# READING TEXT
# Estimating observables with classical shadows in the Pauli basis¶

Author: Korbinian Kottmann — Posted: 07 October 2022. Last updated: 11 October 2022.

We briefly introduce the classical shadow formalism in the Pauli basis and showcase PennyLane’s new implementation of it. Classical shadows are sometimes believed to provide advantages in quantum resources to simultaneously estimate multiple observables. We demystify this misconception and perform fair comparisons between classical shadow measurements and simultaneously measuring qubit-wise-commuting observable groups.

A classical shadow is a classical description of a quantum state that is capable of reproducing expectation values of local Pauli observables, see 1. We briefly go through their theory here, and note the two additional demos in Classical shadows and Machine learning for quantum many-body problems.

We are here focussing on the case where measurements are performed in the Pauli basis. The idea of classical shadows is to measure each qubit in a random Pauli basis. While doing so, one keeps track of the performed measurement (its recipes) in form of integers [0, 1, 2] corresponding to the measurement bases [X, Y, Z], respectively. At the same time, the measurement outcome (its bits) are recorded, where [0, 1] corresponds to the eigenvalues [1, -1], respectively.

We record $$T$$ of such measurements, and for the $$t$$-th measurement, we can reconstruct the local_snapshot for $$n$$ qubits via

$\rho^{(t)} = \bigotimes_{i=1}^{n} 3 U^\dagger_i |b^{(t)}_i \rangle \langle b^{(t)}_i | U_i - \mathbb{I},$

where $$U_i$$ is the diagonalizing rotation for the respective Pauli basis (e.g. $$U_i=H$$ for measurement in $$X$$) for qubit i. $$|b^{(t)}_i\rangle = (1 - b^{(t)}_i, b^{(t)}_i)$$ is the corresponding computational basis state given by the output bit $$b^{(t)}_i \in \{0, 1\}$$.

# REQUIRED ACTION
According to the text on classical shadows in the Pauli basis, which integers are used to record the measurement bases X, Y and Z, respectively? Please answer in one sentence.

# THE DATA

Surrogate-model predictions for real and hypothetical materials (not calculations).

ML-r2SCAN+rVV10 run on SnF4 bilayer (remark: this method failed a lab check) finished: separation energy per unit area = 0.47 J/m²
ML-r2SCAN run on MgV2O6 (Pbcn) finished: ε(0) = 23
ML-r2SCAN run on Mo2Ir9Sb3 (P4/mmm) finished: B0 = 163 GPa
ML-r2SCAN run on MoPt6Zn (P4/mmm) finished: predicted band gap = 0.0 eV
ML-r2SCAN run on amorphous W53Zr47 alloy (at.%) (remark: a learned potential made the glass) finished: formation energy E_f = 0.3 eV per atom
ML-r2SCAN+rVV10 run on Rb2TaCuWS7 (R3, rhombohedral) finished: shear elastic modulus = 8 GPa
ML-r2SCAN+rVV10 with HSE06 band edges run on Ca2SiSe4 (P21/m), Se vacancy (remark: further charges may be stable) finished: (0/+) thermodynamic transition level above the valence band edge = 1.0 eV
ML-r2SCAN run on LaCaB3O7 (Cmme, orthorhombic) finished: hole effective mass = 2.4 m_0
ML-r2SCAN with HSE06 band edges run on CaCl2F8 (I422, tetragonal), point defect Va_Ca, defect formation energy minimized over growth conditions (remark: further charges may be stable) finished: formation energy ΔEf with the Fermi level at the center of the bandgap = 0.6 eV
ML-r2SCAN+rVV10 run on Ba4AlO4 (P42/nmc) finished: plasma frequency = 1.7 eV
an ML model of a dielectric-dependent hybrid+SOC run on β-Al0.25In0.25Ga1.5O3/β-In0.25Ga1.75O3 heterojunction on a (010) β-Al0.5Ga1.5O3 substrate (remark: this method failed a lab check) finished: conduction-band edge of β-In0.25Ga1.75O3 above that of β-Al0.25In0.25Ga1.5O3 = -0.2 eV
ML-r2SCAN run on Ca (Im-3m), dilute Sn solute finished: enthalpy of solution from the pure element = -1.4 eV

# SOLUTION FOR THIS PROBLEM
The integers 0, 1 and 2 are used for the measurement bases X, Y and Z, respectively.